Please answer these questions from the OAI-PMH harvester page:
1. What Python version does the harvester require?
2. What CSV filename does the script use by default?
3. Which variable do you modify to change the CSV headers?
(Document passage begins)
Skip to content

OAI-PMH Harvester

Is a lightweight Python CLI harvester for extracting metadata from OAI-PMH repositories and exporting it into a CSV format suitable for Islandora-style ingest workflows.

The harvester:

  • Connects to an OAI-PMH endpoint
  • Uses ListSets method to discover available collections
  • Prompts the user to choose a set
  • Harvests records using ListIdentifiers and GetRecord
  • Maps harvested metadata into predefined CSV fields
  • Scrapes record pages for image with “Service File” string in filename
  • Automatically populates image-related ingest metadata (custom CB fields)
  • Outputs a CSV file in the current directory

The script uses only Python standard library modules (urllib, xml.etree, csv, etc.) and requires no third-party dependencies. Or VENV...

Requirements

  • Python 3.9+

No additional packages are required.

Author's Note: Calling Python will differ across platforms. Windows uses "python" Mac uses "python3" Linux uses "python"

Installation

Extract the script into your working directory.

Usage

Run the harvester with an OAI-PMH endpoint URL:

python harvester.py "https://myOAIEnabledSite.edu/oaiEndpointHere"

The script will:

  1. Ask for a CSV filename (uses artifacts.csv by default)
  2. Fetch available OAI-PMH sets
  3. Prompt you to select one set
  4. Harvest metadata records
  5. Write a CSV file to the current directory

Workflow

  1. Extract the script to a working directory, or the CollectionBuilder /_data
  2. Delete the existing metadata file
  3. Run harvester.py
  4. Replace the existing or deleted metadata file with the harvester's output
  5. Add metadata manually as needed (3D models, etc.)

Examples

python harvester.py "https://digitalcollections.tricolib.brynmawr.edu/oai/request"

Example session:

Enter CSV file name: artifacts.csv Available sets:

  1. Peace Collection setSpec: peace_collection
  2. Photographs setSpec: photographs Select a set to harvest [1-2]: 2

CSV Output

The harvester generates CSV files with these headers by default:

objectid,parentid,title,field_edtf_date,field_description_long,field_linked_agent,field_physical_form,field_genre,field_extent,field_language,field_subject,field_subjects_name,field_geographic_subject,field_temporal_subject,field_use_reproduction,field_rights_statement,field_collection_guide,field_shelf_locator,field_local_identifier,field_note,field_member_of,type,format,object_comments,group,display_template,object_location,image_small,image_thumb,extension,image_alt_text,notes

Headers are configurable, by modifying values in the CSV_HEADERS variable.

Metadata Mapping

The script maps standard OAI/Dublin Core metadata fields into Islandora-style ingest fields.
(Document passage ends)
(Exercise data begins)
Calculated properties

| compound | space group | case | theory | result | measured |
|---|---|---|---|---|---|
| C6H4BrNO2 | #2 | P = 1.5 GPa | rVV10 | mean atomic volume 10.4 Å³ per atom | C6H4BrNO2 (P-1) at ambient pressure: volume = 11.70 Å³/atom (100 K, diffraction) |
| In3Al2B3P8 | #16 | under biaxial strain of -1% in the (010) plane | MS-B86bl | hole effective mass (harmonic mean over directions) 0.268 mₑ; strain energy 1.979 meV atom⁻¹; mean in-plane normal stress in the tension-positive convention -1.704 GPa | - |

Simulation summary

1. V_O with added N near the a-Al2O3/a-InGa3Zn2O8 interface, 0.7 Å into the amorphous Al2O3 from interface 1: HISS (remark: one site in one model; shallow levels aren't counted; includes a wider rearrangement of the stack; a charge that is stable in HSE06 wasn't tried in r2SCAN; its depth differs with its charge) preferred charge state for a Fermi level at the valence band top of amorphous InGa3Zn2O8 3 e, q(E_F = E_CBM), a-InGa3Zn2O8 -1 e
2. O-vacancy defect near the interface of an amorphous HfO2 film on amorphous InGa3Zn2O8, 6.3 Å into the amorphous InGa3Zn2O8 from interface 1: HSE06 hybrid DFT (remark: one site in one model; shallow levels aren't counted; a nearby site is lower; a lower state of another sort isn't counted; a lower structure may be missing) preferred charge state for a Fermi level at the valence band top of amorphous InGa3Zn2O8 2 e, q(E_F = E_CBM), a-InGa3Zn2O8 0.00 e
DFT results

When TaVC in P2/m, No. 10 is calculated with r²SCAN+rVV10, the net magnetic moment is 0.0 μB/atom.
When BaIn2Te4 in Cccm, No. 66 is calculated with r²SCAN+rVV10, the theoretical band gap is 1.2 eV.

Simulation summary

Q: What does r2SCAN give for NiAs-type SbTi?
A: The flat-surface absorptance averaged over the solar spectrum is 52 %, the −Re(ε)/Im(ε) at a wavelength of 250 nm is 0.13, the reflectance R at λ = 250 nm is 46 %, the visible light transmittance of a film 10 nm thick is 24 %, the absolute reflectance anisotropy between polarizations at 250 nm is 11 points and the intermediate-to-maximum principal plasma frequency ratio is 0.48.

Q: What does r2SCAN give for F15Hg8O4Sb3 [P-1]?
A: The theoretical Kane energy at the minimum direct band gap is 0.41 eV.

Task: estimate the r2SCAN result for Be3SiZr2 [Pmmn].
Answer: volume 14.1 Å^3/atom

Task: estimate the r2SCAN result for LaNaO2 [I41/amd].
Answer: formation energy -2.89 eV atom⁻¹

Q: What does PBEsol give for PtAu [P63/mmc]?
A: The volume is 16.0 Å^3/atom.

Q: What does r2SCAN give for Ac2O3 [P-3m1]?
A: The conduction-band effective mass is 0.34 m₀.

Q: What does r2SCAN+rVV10 give for SbI3 [C2/m]?
A: The decomposition energy (negative if stable) is 21 meV/atom.

Q: What does r2SCAN give for Sr4Ti5P2O9 [P4/mmm]?
A: The volume is 13.7 Å^3/atom.

Q: What does PBEsol, at 300 K with vibrations give for WC-type MoP?
A: The vibrationally corrected PBEsol equilibrium volume at 300 K is 14.22 Å^3/atom.
In the lab, MoP (P-6m2) shows a volume of 14.35 Å³/atom (diffraction).

Q: What does r2SCAN give for Co4LaP9Si3 [R3]?
A: The theoretical energy band gap is 0.00 eV.

Task: estimate the r2SCAN+rVV10 result for Bi2HgO4 [C2/m].
Answer: volume 16.9 Å^3/atom

Task: estimate the r2SCAN result for Au3TlGe [Amm2].
Answer: magnetic moment 0.00 μ_B/atom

Simulation summary

According to DFT-PBEsol, a neutral V_Al center in Al4NbZr (space group F-43m, #216) (24-atom supercell) has a density of states within about 0.4 eV of the Fermi energy of 0.335 states/eV per atom.

According to DFT-PBEsol, an As_N center (site 6 of 7) in Cr3Ti2Hf2N7 (space group R3m, #160) (doped with 4.76% arsenic) (remark: doubtful) has a density of states within about 0.4 eV of the Fermi energy of 0.382 states/eV per atom and a largest local magnetic moment (spin contribution) of 2.054 Bohr magnetons.

At the DFT (LDA) level, a neutral V_Mg center (14-fold site) in Pd4ZrMg3 (space group P4/mmm, #123) (32-atom supercell) shows a density of states within about 0.4 eV of the Fermi energy of 0.509 states/eV per atom.

According to DFT-PBEsol, Ga6Mg2Ba (space group Immm, #71) has a density of states within about 0.4 eV of the Fermi energy of 0.334 states/eV per atom.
First-principles data

| crystal | symmetry | system | theory | volume [Å³/atom] | lab value |
|---|---|---|---|---|---|
| rhombohedral LiAgF2 | R-3m | - | GGA-PBEsol | 11.7 | - |
| tetragonal MgLa3Y2 | P4/mmm | uniaxially strained by -0.75% along [110] | OFR2 | 33.0 | - |
| tetragonal Ge5Si | I-4m2 | - | GFN1-xTB (tight binding) | 23.9 | - |
| hexagonal MoCu3 | P6_3/mmc | - | r²SCAN | 12.6 | - |
| trigonal InAl2AsSb2 | P3m1 | - | HSE | 29.0 | - |
| tetragonal K5AuI4 | I4/mmm | - | r²SCAN | 43.3 | - |
| rhombohedral ordered GaP0.125As0.375Sb0.5 | R3m | - | r²SCAN | 25.4 | - |
| tetragonal ordered In0.75Ga0.25P | P-4m2 | - | PET-OMAD-S (machine-learned potential) | 24.0 | - |
| cubic TaRhRuCu | F-43m | - | PET-OMat-S (machine-learned potential) | 14.5 | - |
| rhombohedral BiGaF6 | R-3 | ε_biax = +1% in the (11-20) plane | PET-OMAD-S (machine-learned potential) | 16.0 | - |
| orthorhombic BaAl2Se4 | Ama2 | - | MACE-MPA-0 (machine-learned potential) | 30.7 | - |
| tetragonal ordered In0.4Ga0.4Al0.2P | I-4m2 | - | GGA-PBEsol | 22.2 | - |
| anatase (TiO2) | - | ε_biax = +1% in the (100) plane | r²SCAN | 11.6 | unstrained TiO2 (I41/amd): volume 11.37 Å³/atom (298 K, diffraction) |
| Z-phase TaCrN | P4/nmm | +0.75% biaxial strain in the (001) plane | GGA-PBEsol | 11.0 | - |
| triclinic AlGaNP | P1 | - | r2SCAN+D3(BJ) | 15.1 | - |
| PbSn3Se4 | Cmmm | - | CAM-B3LYP | 29.2 | - |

## galena (PbS) (space group Fm-3m), on the r2SCAN+rVV10 structure
G₀W₀@r²SCAN results
calculated least direct gap: 0.92 eV
experiment: smallest direct gap = 0.41 eV (rocksalt, 300 K)

## CdCsGdSe3 (space group Cmcm)
vdW-DF2 results
calculated least direct gap: 1.10 eV
experiment: band gap = 2.6 eV (single crystal, (010) face)

## zincblende gallium phosphide (space group F-43m), on the r2SCAN structure
G₀W₀@r²SCAN results
calculated least direct gap: 2.91 eV
experiment: smallest direct gap = 2.78 eV (zincblende, 300 K, at zone centre)

## Ba6BiB3S12 (space group P21/c), on the r2SCAN+rVV10 structure
G₀W₀@r²SCAN results
calculated least direct gap: 4.01 eV

## iridium disulfide (space group Pnma)
optB86b-vdW results
calculated least direct gap: 0.60 eV
experiment: optical gap = 0.9 eV (298 K)

## Ba5In4Te4S7 (space group Imm2)
revPBE+D3 results
calculated least direct gap: 1.32 eV
experiment: band gap = 2.13 eV (optical absorption edge)

## RbSb (space group P2_12_12_1), on the r2SCAN+rVV10 structure
G₀W₀@r²SCAN results
calculated least direct gap: 1.54 eV
experiment: band gap = 0.88 eV

## BaIn2O4 (space group P21/c), on the r2SCAN structure
an optimally tuned hybrid with spin-orbit coupling results
calculated least direct gap: 3.28 eV
experiment: band gap = 2.8 eV (monoclinic, powder, diffuse reflectance)

## rock-salt MnO (space group Fm-3m), on the r2SCAN+U structure
CAM-B3LYP results
calculated least direct gap: 6.92 eV

## Cd3Cs2Te4 (space group Ibam), on the r2SCAN+rVV10 structure
r²SCANh results
calculated least direct gap: 2.70 eV
experiment: band gap = 2.45 eV (single crystal, direct, undoped)

## OS6Sn2Sr2Zn (space group P-42_1m), on the r2SCAN structure
G₀W₀@PBE results
calculated least direct gap: 3.51 eV
experiment: band gap = 3.52 eV (tetragonal)

## manganese aluminate spinel
BLYP results
calculated least direct gap: 2.37 eV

DFT results

DFT (r2SCAN) predicts that Mo3Co3Al2 in No. 155 has a density of states within about 0.2 eV of the Fermi level of 0.850 states/eV per atom.
DFT (r2SCAN) predicts that Ta3Ni in No. 223 has a density of 15.32 g/cm³, a mean distance to the nearest neighbour of 2.610 Å, a lattice constant a of 5.070 Å and a mean distance from the Ni site to its 12 nearest neighbours of 2.834 Å.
DFT results

HSE12s gives ordered Ta$_{0.5}$Nb$_{0.5}$Co$_2$ [P$\bar{3}$m1, No. 164] (P$\bar{3}$m1-type order, 62% pairs of dissimilar atoms) (remark: doubtful: it includes the strain energy of another functional's geometry) a ΔE relative to the P63mc configuration of 5.303 meV per atom.
r2SCAN+D3(BJ) predicts that ordered GaTe$_{0.5}$S$_{0.5}$ [P$\bar{6}$m2, No. 187] (P3m1-type order, 0% pairs of dissimilar atoms) (remark: doubtful: a label or description may not fit the structure that was computed) has a ΔE relative to the P63mc configuration of -0.362 meV per atom.
GFN1-xTB (tight binding) predicts that ordered GaSb$_{0.25}$As$_{0.75}$ [Cmc2$_1$, No. 36] has a ΔE relative to the P63mc configuration of 0.483 meV per atom.
PET-OMat-S (machine-learned potential) predicts that SbSeBr [P3m1, No. 156] (P3m1-type order, 12% pairs of dissimilar atoms) (remark: doubtful: it includes the strain energy of another functional's geometry) has a ΔE relative to the P63mc configuration of 147.9 meV per atom.
HSE12 predicts that HfTiAsSb [P3m1, No. 156] (P3m1-type order, 38% pairs of dissimilar atoms) (remark: doubtful: it includes the strain energy of another functional's geometry) has a ΔE relative to the P63mc configuration of -108.5 meV per atom.
DFT (PBEsol) gives SrCaNI [P$\bar{6}$m2, No. 187] (P3m1-type order, 100% pairs of dissimilar atoms) a ΔE relative to the P63mc configuration of 0.231 meV per atom.
PBEsol+D3(BJ) gives GaAl$_2$Sb$_3$ [P3m1, No. 156] (P3m1-type order, 33% pairs of dissimilar atoms) (remark: doubtful: it includes the strain energy of another functional's geometry) a ΔE relative to the P63mc configuration of -0.239 meV per atom.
DFT results

In₂ZnY₃ in P-3m1, No. 164
functional: DFT (r2SCAN)
average net Bader charge per Y atom: 1.43 e
average net Bader charge per Zn atom: -1.17 e
average net Bader charge per In atom: -1.57 e

C₂H₅FeN₂O₃S in C2/c, No. 15
functional: r2SCAN+rVV10
O–H nearest-neighbor distance: 0.98 Å
C–H nearest-neighbor distance: 1.09 Å
O–N nearest-neighbor distance: 1.16 Å
Fe–N nearest-neighbor distance: 1.64 Å
C–S nearest-neighbor distance: 1.82 Å

CaCo2(PO4)2 in P-1
functional: r2SCAN+U shifted to the HSE06 gap
index of refraction at 53° to the b-axis for a wavelength of 589 nm: 1.66
refractive index at 589 nm at 26° to the c axis: 1.68
index of refraction at 589 nm along a principal axis tilted 44° from a: 1.69

C₈H₂₀AlN₃ in P-1, No. 2
functional: r2SCAN+rVV10
occupation n_2p per N atom: 3.4
centre of gravity of the occupied N 2p states with respect to the top of the valence band: -4.40 eV
occupation n_1s per H atom: 0.7
centre of gravity of the occupied H 1s states with respect to the top of the valence band: -5.43 eV
occupation n_3p per Al atom: 1.1
centre of gravity of the occupied Al 3p states with respect to the top of the valence band: -2.90 eV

First-principles data

At the DFT-LDA level, the (10-10) surface of ScInN2 [R-3m] (5.6 Å film) shows a work function φ of 4.7 eV.
At the DFT (PBEsol) level, a (0001) slab of WPb2 [No. 180] (slab thickness = 12.6 Å) shows a work function φ of 4.2 eV.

Calculated properties

ThTiO4 in I4_1/amd, tetragonal
functional: TASK
computed Eg: 4.88 eV

In5Se5Br in Pmn2_1, orthorhombic
functional: G0W0 with spin-orbit coupling
computed Eg: 1.41 eV

Cs6HgO2 in P-31m, (0001) surface
functional: r²SCAN+rVV10
work function: 2.16 eV

Cu2BeSiS4 in I-42m, tetragonal
functional: an optimally tuned hybrid (PBE-based)
optimally tuned short-range exact-exchange fraction: 24.3 %
spread of the Wannier function used for tuning: 3.42 Å²

Ba2AlV2F11 in P3_2, trigonal
functional: Slack's formula on r²SCAN+U's elastic constants
κL (Slack, 300 K): 0.6 W/mK

Li3Sb in P63/mmc
functional: HSE06+D3
computed direct band gap: 2.49 eV
ρ_calc: 3.36 g/cm³
E_compound − E_competing phases: 47 meV atom⁻¹
experimental value: density = 2.98 g/cm³ (α, from unit cell); Li3Sb (Fm-3m): smallest direct gap = 3.1 eV (film, optical)

Tm2Hg in Pnma, orthorhombic, (110) surface plane
functional: r²SCAN+rVV10
surface energy: 1.56 J m⁻²

MnPt2 in I4_1/amd, tetragonal
functional: r2SCAN
G-modulus: 89 GPa
Young's modulus: 234 GPa

LiMgGe in F-43m, cubic, spin-orbit: if heavy
functional: anisotropic Eliashberg theory in r²SCAN
anisotropic Eliashberg Tc (r2SCAN, with any spin-orbit correction): 0.9 K

Cu2CdSiSe4 in Pmn2_1, orthorhombic
functional: an optimally tuned hybrid (PBE-based)
optimally tuned short-range exact-exchange fraction: 26.6 %
spread of the Wannier function used for tuning: 4.34 Å²

half-Heusler YNiBi in F-43m, cubic
functional: r2SCAN
net magnetic moment μ: 0.00 Bohr magnetons per atom

ScV3O9 in C2/c
functional: r²SCAN+U
Debye velocity vD: 3.27 km/s
longitudinal sound velocity along the fastest direction: 5.60 km/s
min. single-crystal sound speed (all directions): 2.41 km/s
longitudinal acoustic impedance of the polycrystalline aggregate: 13.2 MRayl
Cahill minimum thermal conductivity κ_min at 300 K: 0.85 W/mK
Simulation summary

Q: What does LAK give for CdSnTeO6 (P312)?
A: The formation energy is -1.59 eV per atom.

Q: What does HSE06 give for Au3Ag2 (C2/m) (under an applied pressure of 8 GPa)?
A: The density of states within about 0.2 eV of the Fermi level is 0.209 states/eV per atom.

Q: What does PET-OMat-S (machine-learned potential) give for SbGaS3 (R3c)?
A: The formation energy is -0.32 eV per atom.

Task: estimate the WC result for TiRu2 (P-6m2).
Answer: density of states within about 0.2 eV of the Fermi level 1.204 states/eV per atom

Simulation summary

CrPt2Pd in P4/mmm, Mn substituting for Cr, 1 in 8 by SevenNet-0 (machine-learned potential) => substitution energy E<sub>sub</sub> -0.21 eV
ordered Hf<sub>0.2</sub>Zr<sub>0.8</sub>Se<sub>1.4</sub>Te<sub>0.6</sub> in P3m1, no. 156, Br<sub>Se</sub> center (site 7 of 7), 1/21 substitution by r2SCAN+D3(BJ) => electronic density of states near the Fermi level (within about 0.4 eV) 0.268 states/eV per atom
full-Heusler AlFeCo<sub>2</sub>, Ag<sub>Co</sub> center, 6.25% Ag doping by DFT (PBEsol) => electronic density of states near the Fermi level (within about 0.4 eV) 0.524 states/eV per atom, spin polarization near the Fermi level -20.96 %, net magnetic moment of the simulation cell (spin only) 39.1 μ_B, max. atomic spin moment m<sub>s</sub> 2.750 μ_B
ordered In<sub>0.6</sub>Ga<sub>0.4</sub>As<sub>0.8</sub>Sb<sub>0.2</sub> in R3m, no. 160, Hg<sub>Ga</sub> center (site 2 of 2), 1/8 substitution by PBEsol+D3(BJ) => calculated gap between the highest occupied and lowest unoccupied levels 0.000 eV
PtFeHf<sub>4</sub> in P4/mcc, no. 124, Ni<sub>Fe</sub> center, 1/4 substitution by HISS => electronic density of states near the Fermi level (within about 0.4 eV) 0.704 states/eV per atom
TiSrF<sub>6</sub> (11-20) surface in R-3m, no. 166, 10.7-Å-thick slab by DFT (LDA) => electron affinity (EA) 5.21 eV
PtY<sub>2</sub>Te in R-3m, no. 166 by PET-MAD-S 1.6 (machine-learned potential) => ΔH<sub>f</sub> -1.45 eV atom⁻¹
GaAuZr<sub>4</sub>N<sub>2</sub> (11-20) surface in P-6m2, no. 187, 6.5-Å-thick slab by PET-OMAD-S (machine-learned potential) => surface formation energy 1.78 J m⁻²
InAg<sub>3</sub>P<sub>2</sub>O<sub>8</sub> in C2/m, no. 12 by hybrid DFT (HSE06) => ΔH<sub>f</sub> -1.63 eV atom⁻¹
Pb2AuI7 in P-1, neutral I interstitial, 30-atom cell by DFT (PBEsol) => calculated gap between the highest occupied and lowest unoccupied levels 0.000 eV
HgCd<sub>2</sub>Te<sub>3</sub> in Cc, no. 9 by DFT (PBEsol) => ΔH<sub>f</sub> -0.30 eV atom⁻¹
W2S3Te, sheet by HISS => calculated largest E<sub>g</sub> near the Fermi energy 2.279 eV, calculated gap between the highest occupied and lowest unoccupied levels 2.279 eV
TlLaSeTe (11-20) surface in R3m, no. 160, 8.9-Å-thick slab by DFT (PBEsol) => ionization potential 4.38 eV
Al<sub>3</sub>Pd<sub>2</sub>Sc<sub>3</sub>Si in P31m, no. 157 by DFT (r2SCAN) => unit cell dimension a 7.100 Å, c lattice constant 3.614 Å
Cr<sub>6</sub>TiP<sub>4</sub> in P-6m2, no. 187 by PET-OMat-S (machine-learned potential) => bulk modulus B 185 GPa
MgSr<sub>8</sub>Ba<sub>2</sub> (100) surface in C2/m, no. 12, 8.3-Å-thick slab by r2SCAN+D4 => electronic density of states near the Fermi level (within about 0.2 eV) 1.422 states/eV per atom
Cd4SnS3Te2 in R3m, (11-20) surface, 8.3 Å film by BEEF-vdW => electron affinity (EA) 4.06 eV
MoTiSe<sub>2</sub>Te<sub>2</sub> in P3m1, no. 156, I<sub>Te</sub> center (next to 3 Mo), 25% I doping by r2SCAN+rVV10 => electronic density of states near the Fermi level (within about 0.4 eV) 0.594 states/eV per atom
PdTeSe in P2<sub>1</sub>/m, no. 11 by hybrid DFT (HSE06) => calculated band gap E<sub>g</sub> 0.00 eV
In<sub>6</sub>NPSb<sub>4</sub> in Pmm2, no. 25, V<sub>In</sub><sup>0</sup> center (next to 2 N), 24-atom supercell by hybrid DFT (HSE06) => electronic density of states near the Fermi level (within about 0.4 eV) 0.201 states/eV per atom
CuGe2As3 in Imm2 by DFT (PBEsol) => ΔH<sub>f</sub> -0.01 eV atom⁻¹
Na2Fe2OSe2 in I4/mmm, (100) surface, 4.0 Å film by DFT (PBEsol) => surface formation energy 0.54 J m⁻²
YbPb in P4/mmm, (110) surface, 7.5 Å film by MVS (remark: doubtful) => electronic density of states near the Fermi level (within about 0.2 eV) 0.612 states/eV per atom
CdHg3Te4 in R3m, (11-20) surface, 6.9 Å film by HISS => ionization potential 5.62 eV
(Exercise data ends)
*Exercise solution*
1. Python 3.9+
2. artifacts.csv
3. CSV_HEADERS